Santa brings good cheer to Wall Street

The Christmas holiday period is the perfect time for the so-called Santa Claus rally. Many market players believe that the exciting sustained rise in the stock market at the end of 2023 will bring companies hefty profits.

According to estimates, the stock market growth has great upside potential. Since early December, the S&P 500 has soared by 4%. Moreover, it is likely to extend its winning streak. The index closed out 2023 with an impressive 24% gain but lacked only 1% to hit a new all-time high.

The short-term outlook remains bullish, experts assume. Data from the Stock Trader's Almanac showed that the S&P 500 index added 1.3% on average in the last five days of December and the first two days of January. The rally was driven by increased buying activity before the new year following tax-related sales.
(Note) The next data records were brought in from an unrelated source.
Computed values

PBE+D3(BJ) gives VPtS₂Se₂ (Pm) (remark: doubtful) a density of states within about 0.2 eV of the Fermi energy of 0.285 states/eV per atom and a spin polarization around the Fermi energy of 57.04 %.
HSE03 gives Y2Sc2InN5 (Cm) (remark: doubtful: it includes the strain energy of another functional's geometry) an energy relative to the C2/m ordering of -1.758 meV per atom.
PBEsol+D3(BJ) predicts that zinc-blende copper(I) chloride (R3m before relaxation) has a volume of 18.3 A^3/atom. Experimentally, it has a volume of 19.90 Å³/atom (diffraction).
LDA predicts that zirconium tetraiodide (P2/c) (remark: doubtful: it includes the strain energy of another functional's geometry) has an E_form of -1.30 eV/atom. In the lab, ZrI4 (cubic, Pa-3) shows a formation enthalpy of -488.7 kJ/mol (298 K).
r2SCAN gives TiTaC₂ (P4/mmm) (under uniaxial strain of +1% in the [100] direction) (remark: without LO-TO splitting) an ω_max(Γ) of 626 1/cm.
SevenNet-0 (machine-learned potential) gives SrCeO3 (P3m1) (-4.5% biaxial strain in the (0001) plane, other dimensions held) an E(ε) − E(0) of 61.85 meV per atom and an avg. in-plane stress (+ = tension) of -15.56 GPa.
LDA predicts that Ga3Al2Sb2As3 (R3m) has an E_form of -0.24 eV/atom.
r2SCAN predicts that In₂GaPAs₂ (P3m1) (under uniaxial strain of +2% in the [0001] direction) has an E(ε) − E(0) of 3.628 meV per atom and a uniaxial tensile stress (negative in compression) of 2.280 GPa.
PBE gives Pb4Nb2O9 (P-3m1) (at 4 GPa) an average electron effective mass of 0.51 mₑ.
LAK predicts that PdNi (R-3m) (-1.5% uniaxial strain along [11-20]) has a net magnetization of 0.58 Bohr magnetons per atom.
PET-MAD-S 1.6 (machine-learned potential) predicts that ordered Sc₀.₅Ga₀.₅N (P-4m2) has a volume of 12.9 A^3/atom.
PET-OMat-S (machine-learned potential) gives RuCoNi₂Al₄ (Pmmm) a lowest zone-center optical phonon frequency (negative if imaginary) of 153.9 1/cm.
PET-OMAD-S (machine-learned potential) gives germanium selenide (P6₃/mmc) (remark: doubtful: it includes the strain energy of another functional's geometry) an E − E_rocksalt of 64.66 meV per atom.
LDA gives a 2D form of PdTa₂S₅ (lattice parameters set to PdTa₂Se₅ values) an ionization energy of 5.85 eV.
PET-OMat-S (machine-learned potential) predicts that cadmium sulphide (R3m) (R3m starting geometry (form 2)) has an energy relative to the R3m (form 1) phase of 0.22 meV per atom.
rSCAN gives vanadium monoxide (I4/mmm) (remark: doubtful: the cell isn't fully relaxed) a net magnetization of 0.00 Bohr magnetons per atom.
PBEsol predicts that hexagonal Gd2O3 (P-3m1) (+2% biaxial strain in the (0001) plane, other dimensions held) has a mh* (harmonic average over directions) of 0.991 mₑ, a largest single-site spin moment (m_max) of 6.781 μB, an E(ε) − E(0) of 12.08 meV per atom and an avg. in-plane stress (+ = tension) of 7.060 GPa.
vdW-DF-cx predicts that ordered Mg₀.₅Hg₀.₅Se (R-3m) has an elastic constant C11 of 92.24 GPa, an elastic constant C12 of 61.85 GPa, an elastic constant C13 of 51.82 GPa, an elastic constant C33 of 106.3 GPa and an elastic constant C44 of -543.8 GPa.
PBEsol gives hexagonal Mg₂Ni (-0.75% (10-10) biaxial strain) a volume of 16.5 A^3/atom. Experiment gives unstrained Mg2Ni (P6222) a volume of 17.25 Å³/atom (diffraction).
SevenNet-l3i5 (machine-learned potential) gives KLiNbCl₆ (F-43m) (remark: without LO-TO splitting) an ω_max(Γ) of 331 1/cm.
r2SCAN predicts that Co₂Ti₂NiCuAl₆ (Pmm2) (remark: doubtful: it includes the strain energy of another functional's geometry) has an E_form of -0.35 eV/atom.
PBE+D3(BJ) gives ordered W₀.₅Mo₀.₅Se₂ (P-6m2) (ε_biax = +1.5% in the (0001) plane, all other strains zero) an average nearest-neighbour interatomic distance of 2.542 Å, a shortest Mo–neighbor distance in the first coordination shell of 2.539 Å and a distance from Mo to its farthest first-shell neighbor of 2.539 Å.
PBE gives Ba₂TiMoO₆ (Fm-3m) a lattice constant a of 8.097 Å, a density ρ of 6.437 g/cm3 and an average nearest-neighbour interatomic distance of 2.187 Å.
LDA predicts that Pb2OS (P-4m2) has a volume of 21.5 A^3/atom.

The US Federal Reserve’s monetary policy plays a critical role in shaping dynamics in the stock market. The regulator has recently surprised investors by signaling the end of its unprecedented tightening cycle. This prompted expectations of rate cuts in 2024, which were heightened by signs of cooling inflation. Recent data showed that the US personal consumption expenditures (PCE) price index fell below 3% in November.

The current dovish shift from the Fed supports the market and contributes to a more positive mood. Against this background, there has been a surge in buying among retail investors over the past 4-6 weeks, with many of them opting to invest in riskier stocks.